Tuesday 1 July 2014

County approves intern to oversee garden at $22 per hour


MONTESANO — The Grays Harbor County commissioners reversed course and will allow the public health director to hire an intern, making $22 per hour, to oversee a community garden program.


Commissioners Frank Gordon and Herb Welch approved the hire, reversing a decision they had made last week with fellow Commissioner Wes Cormier that rejected the position as being too spendy. At $22 per hour, the intern will be making more than many full-time county employees.


Cormier still voted against the plan.


Public Health Director Joan Brewster told the commissioners Monday morning that the intern position was needed to oversee youths putting together a community garden in the Aberdeen area. Brewster said she didn’t have the staff time necessary to devote to the project and the work wouldn’t get done without the help of an intern.


Brewster said she has already selected a woman at Grays Harbor College’s human services program to do the job.


The position was never advertised. No one else had a chance to apply for it.


As an internship, Brewster said that an application process is not necessary. Brewster said the county’s union approved the hire already.


The job would only last 350 hours in the summer. At $22 per hour, it will earn the intern $7,700, funded by state and federal grants.


Brewster said the intern will be getting paid about what a community health educator position makes at the county. Brewster said she needed to find someone she could trust to oversee youths and she had already identified someone to do that.


The commissioners never asked her if she’d be willing to lower the salary.


Cormier re-iterated his position that the intern was making too much. If the county is hiring an intern, Cormier said, it should be to develop a skillset, not about the paycheck.
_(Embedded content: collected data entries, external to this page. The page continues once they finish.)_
Magnetic moments of Mo4MnAs (P4/mcc)

The starting structure is that of Ta4NiP (P4/mcc), with Ni replaced by Mn, P replaced by As, and Ta replaced by Mo.

VASP relaxed the atoms and the lattice in PBE, with PBE PAW potentials (Mn_pv, As, Mo_pv), a 520 eV cutoff, Gaussian smearing of 0.1 eV and 5×5×5 k-points along the computed cell's own vectors. The spins are collinear and spin–orbit coupling is left out, so no moment has an orbital part. An atom's moment is the part within a sphere round it, so the atoms' moments needn't add up to the cell's.

Computing times, on virtual CPUs of a shared server
Method | k-points | Work | Runs | Total CPU time
PBE (VASP) | 5×5×5 | 1 cell of 12 atoms, relaxed | 6 | 3.9 h
A total includes any relaxation, mostly from another method's geometry, and further runs for band edges, spin states, other properties or references, whose cells and meshes can differ.

The PBE formation energy is against the pure elements, each relaxed by the same method, and has no fitted corrections. In a test on known compounds, such values lay typically 0.05 eV per atom from measured enthalpies, and over 0.18 in one case of ten.

The crystal is tetragonal (P4/mcc). Its 12-atom cell in POSCAR format:
Mo4MnAs
1.0
5.9185 0 0
0 5.9185 0
0 0 5.134
Mn As Mo
2 2 8
Direct
0 0 0.25
0 0 0.75
0.5 0.5 0.25
0.5 0.5 0.75
0.6661 0.1492 0.5
0.3339 0.8508 0.5
0.8508 0.6661 0.5
0.1492 0.3339 0.5
0.3339 0.1492 0
0.6661 0.8508 0
0.1492 0.6661 0
0.8508 0.3339 0

Spin moments in μB, in the same order of atoms:
PBE: 0.00 0.00 0.00 0.00 0.00 0.00 0.00 0.00 0.00 0.00 0.00 0.00

Property | Method and value
Net spin moment of the 12-atom cell | PBE gives 0.00 μB
Formation energy | PBE gives 0.080 eV/atom
Volume | PBE gives 14.99 Å³ per atom

In PBE the state given has no atom with a moment of 0.1 μB or more, and no gap or one of under 0.1 eV. Its spins started with sizes of 4 μB on Mn. The crystal was first relaxed from a start with parallel spins, and two other patterns of signs were then tried at that geometry. Both ended with much the same moments as the first. An order that wasn't tried may lie lower. The relaxation kept the symmetry of the atoms and their starting spins. Any distortions of under 0.02 Å were then averaged out.

As the formation energy is positive, the crystal is unstable against its elements in this method.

Commissioner Welch said that Brewster had made her case well to hire the position.


Commissioner Gordon said that the county doesn’t have the time to advertise for the position. By the time it was advertised, Gordon said the summer would be over.


Asked why the position wasn’t advertised when the county sought to hire youth summer crews for its Road and Public Works Departments, Gordon said that the grant funds came in too late.